**Task statement**
List every year given in figures in the text about the National Great Blacks In Wax Museum, in order of appearance, and state what happened in each.

**Text block**
########
Baltimore’s
National Great Blacks In Wax Museum offers an unusual take on African-American
movers, shakers and history makers.
There are many subjects over which people wax poetic, proclaiming
their historical value. But there are few subjects so painstakingly
captured in wax as African-American history has been at the National
Great Blacks In Wax Museum.
A singular establishment located in East Baltimore, MD, The National
Great Blacks In Wax Museum presents a breadth of great African-American
leaders and role models in a manner that demands attention, stares
visitors in the face. And though the wax figures may have glass eyes,
they offer a piercing insight into the tensions and the tenacity that
have shaped the African-American experience.
Baltimore has a deeply engrained African-American history. Long home
to the headquarters of the National Association for the Advancement
of Colored People (NAACP) and now also the site of the recently opened
Reginald F Lewis Museum of Maryland African-American History and Culture,
Baltimore and its exhibits embody both inner-city struggle and inner
strength, involuntary labors and labors of love. So it’s appropriate
that the first figure that greets visitors to The National Great Blacks
In Wax Museum is WEB DuBois, pivotal civil rights advocate and NAACP
founder.
Right across the small, movie-theater-like lobby of The National Great
Blacks In Wax Museum is Hannibal rearing triumphantly on the back
of an elephant. This magnificent spectacle reflects the scope of the
museum’s displays. They are on a scale so encompassing that
the museum—founded in 1983 by Drs. Elmer and Joanne Martin—was
forced to move from its original downtown location in 1988 to accommodate
greater visitor numbers. The Museum’s current facility spans
the 1600 block of East North Avenue.
Now comprising 30,000 square feet of exhibits and offices within a
renovated firehouse, Victorian mansion and adjoining apartment dwellings,
The National Great Blacks In Wax Museum has progressed a long way
from its humble beginnings.
In 1980 the Martins used the money they had saved for a house down
payment to purchase four wax figures which they carried to schools,
churches and shopping malls, and which they still exhibit in locations
outside the museum to celebrate historical occurrences. Now there
are plans for more multimedia and special events facility expansions
in the coming years.
Aiming to offer education and commemoration, The National Great Blacks
In Wax Museum presents testaments to Black accomplishments chronologically
from Africa to the antebellum period, reconstruction to the Harlem
Renaissance, and through the Civil Rights era to today. A guided tour
brings to life African-American history, with museum narration as
well as historical reenactments and readings. While the earliest figures
in the museum are cast in beeswax with synthetic vinyl casing, and
are therefore less lifelike, they illustrate such harrowing situations
that they are no less effective than later models.
########
**Data excerpts**

Calculated properties

DFT-PBEsol gives a magnesium dopant on a lithium site in LiNaNb₂O₆ in No. 146 (sublattice concentration 1/4) (remark: doubtful) a total spin moment m_s of the cell of 0.187 Bohr magnetons and a largest local magnetic moment (spin contribution) of 0.038 Bohr magnetons.

r²SCAN+D3(BJ) gives a scandium dopant on a tungsten site in MoSe₂Te₂W in No. 156 (sublattice concentration 1/4) a total spin moment m_s of the cell of 0.999 Bohr magnetons and a largest local magnetic moment (spin contribution) of 0.174 Bohr magnetons.

DFT-r2SCAN predicts that a tantalum dopant on a hafnium site (4-fold site) in Hf₃O₈Ti in No. 42 (sublattice concentration 1/6) has a total spin moment m_s of the cell of 1 Bohr magnetons and a largest local magnetic moment (spin contribution) of 0.442 Bohr magnetons.

DFT-PBE predicts that a neutral N vacancy (site 3 of 4) in Ge3Si3N8 in C2 (28-atom cell) (remark: doubtful) has a total spin moment m_s of the cell of 1 Bohr magnetons.

DFT-r2SCAN predicts that Mg substituting for Na (site 1 of 3) in Na4TiP2O9 in Cmme (1 in 8) has a total spin moment m_s of the cell of 1 Bohr magnetons and a largest local magnetic moment (spin contribution) of 0.432 Bohr magnetons.

DFT-PBEsol gives a lead dopant on an aluminum site (site 1 of 2) in Al₂InO₆Sc in No. 146 (sublattice concentration 1/8) a total spin moment m_s of the cell of 0.987 Bohr magnetons and a largest local magnetic moment (spin contribution) of 0.253 Bohr magnetons.

rVV10 gives a selenium dopant on a chlorine site in Cl₂Mn in No. 12 (sublattice concentration 1/24) a total spin moment m_s of the cell of 1 Bohr magnetons and a largest local magnetic moment (spin contribution) of 4.331 Bohr magnetons.

MS2 gives a neutral As vacancy (site 5 of 8) in Al3Ga5As8 in P1 (32-atom cell) (remark: doubtful) a total spin moment m_s of the cell of 0.444 Bohr magnetons and a largest local magnetic moment (spin contribution) of 0.058 Bohr magnetons.

PBE+D3 predicts that a nitrogen dopant on an oxygen site (site 1 of 2) in AlGaO₃ in No. 155 (sublattice concentration 1/24) has a total spin moment m_s of the cell of 1 Bohr magnetons and a largest local magnetic moment (spin contribution) of 0.824 Bohr magnetons.

DFT-PBE predicts that a selenium dopant on a chlorine site in CaClH in No. 194 (sublattice concentration 1/8) (remark: doubtful: the moment doesn't fit the electron count, so bands are partly filled on this k-mesh) has a total spin moment m_s of the cell of 0.782 Bohr magnetons and a largest local magnetic moment (spin contribution) of 0.207 Bohr magnetons.

PBEsol+D3(BJ) gives a bismuth dopant on a silicon site (site 4 of 7) in C₈Si₇Sn in No. 8 (Bi doping level: 14.3%) (remark: doubtful) a total spin moment m_s of the cell of 0.000 Bohr magnetons and a largest local magnetic moment (spin contribution) of 0.000 Bohr magnetons.

DFT (LDA) predicts that a rhenium dopant on a molybdenum site (site 1 of 3) in Mo₃S₄Te₄W in No. 156 (sublattice concentration 1/9) (remark: doubtful) has a total spin moment m_s of the cell of 0.369 Bohr magnetons and a largest local magnetic moment (spin contribution) of 0.084 Bohr magnetons.

PBE+D3(BJ) gives an antimony dopant on a tungsten site in MoS₂Se₂W in No. 187 (Sb doping level: 25%) (remark: doubtful) a total spin moment m_s of the cell of 0.164 Bohr magnetons and a largest local magnetic moment (spin contribution) of 0.025 Bohr magnetons.

PBE+D3(BJ) predicts that a neutral sulfur-on-molybdenum antisite in MoSSe₃W in No. 156 (supercell of 24 atoms) (remark: doubtful: the moment doesn't fit the electron count, so bands are partly filled on this k-mesh) has a total spin moment m_s of the cell of 0.610 Bohr magnetons and a largest local magnetic moment (spin contribution) of 0.061 Bohr magnetons.

DFT-PBE predicts that a neutral N vacancy (site 4 of 6) in In2AlN3 in Cm (24-atom cell) (remark: doubtful) has a total spin moment m_s of the cell of 0.327 Bohr magnetons and a largest local magnetic moment (spin contribution) of 0.057 Bohr magnetons.

WC gives a nitrogen dopant on an oxygen site (site 1 of 4) in Ca₂MoO₈W in No. 5 (N doping level: 6.25%) a total spin moment m_s of the cell of 1 Bohr magnetons and a largest local magnetic moment (spin contribution) of 0.629 Bohr magnetons.

mBJ gives a boron dopant on a silicon site in Hf₂O₈SiSn in No. 119 (sublattice concentration 1/4) a total spin moment m_s of the cell of 1 Bohr magnetons and a largest local magnetic moment (spin contribution) of 0.254 Bohr magnetons.

PBE+D3(BJ) predicts that Hg substituting for Al (site 4 of 5) in In3Al5P8 in Cm (1 in 10) (remark: doubtful) has a total spin moment m_s of the cell of 0.268 Bohr magnetons and a largest local magnetic moment (spin contribution) of 0.052 Bohr magnetons.

DFT-PBEsol predicts that a neutral vacancy on the zirconium sublattice in t-O₂Zr (supercell of 24 atoms) has a total spin moment m_s of the cell of 4 Bohr magnetons and a largest local magnetic moment (spin contribution) of 0.558 Bohr magnetons.

DFT-PBE predicts that Se substituting for Br in K2BrI in P4/mmm (1 in 8) has a total spin moment m_s of the cell of 1 Bohr magnetons and a largest local magnetic moment (spin contribution) of 0.314 Bohr magnetons.

DFT (LDA) predicts that an arsenic dopant on a selenium site (site 2 of 4) in KRbSe₃ in No. 1 (sublattice concentration 1/18) (remark: doubtful: the moment doesn't fit the electron count, so bands are partly filled on this k-mesh) has a total spin moment m_s of the cell of 0.836 Bohr magnetons and a largest local magnetic moment (spin contribution) of 0.098 Bohr magnetons.

DFT-PBE predicts that Sn substituting for Sb (site 2 of 2) in Sb2FeGaO6 in R3 (1 in 6) has a total spin moment m_s of the cell of 14 Bohr magnetons and a largest local magnetic moment (spin contribution) of 3.902 Bohr magnetons.

DFT-PBEsol predicts that Sb substituting for Te (site 2 of 3) in Cd3HgSTe3 in Pm (1 in 12) (remark: doubtful: the moment doesn't fit the electron count, so bands are partly filled on this k-mesh) has a total spin moment m_s of the cell of 0.745 Bohr magnetons and a largest local magnetic moment (spin contribution) of 0.112 Bohr magnetons.

DFT-r2SCAN gives a neutral vacancy on the gallium sublattice in CsGaS₂-mC16 (supercell of 32 atoms) a total spin moment m_s of the cell of 1 Bohr magnetons and a largest local magnetic moment (spin contribution) of 0.338 Bohr magnetons.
########
**Exercise solution**
1983: The museum was founded by Drs. Elmer and Joanne Martin.
1988: The museum was forced to move from its original downtown location to accommodate greater visitor numbers.
1980: The Martins used the money they had saved for a house down payment to purchase four wax figures.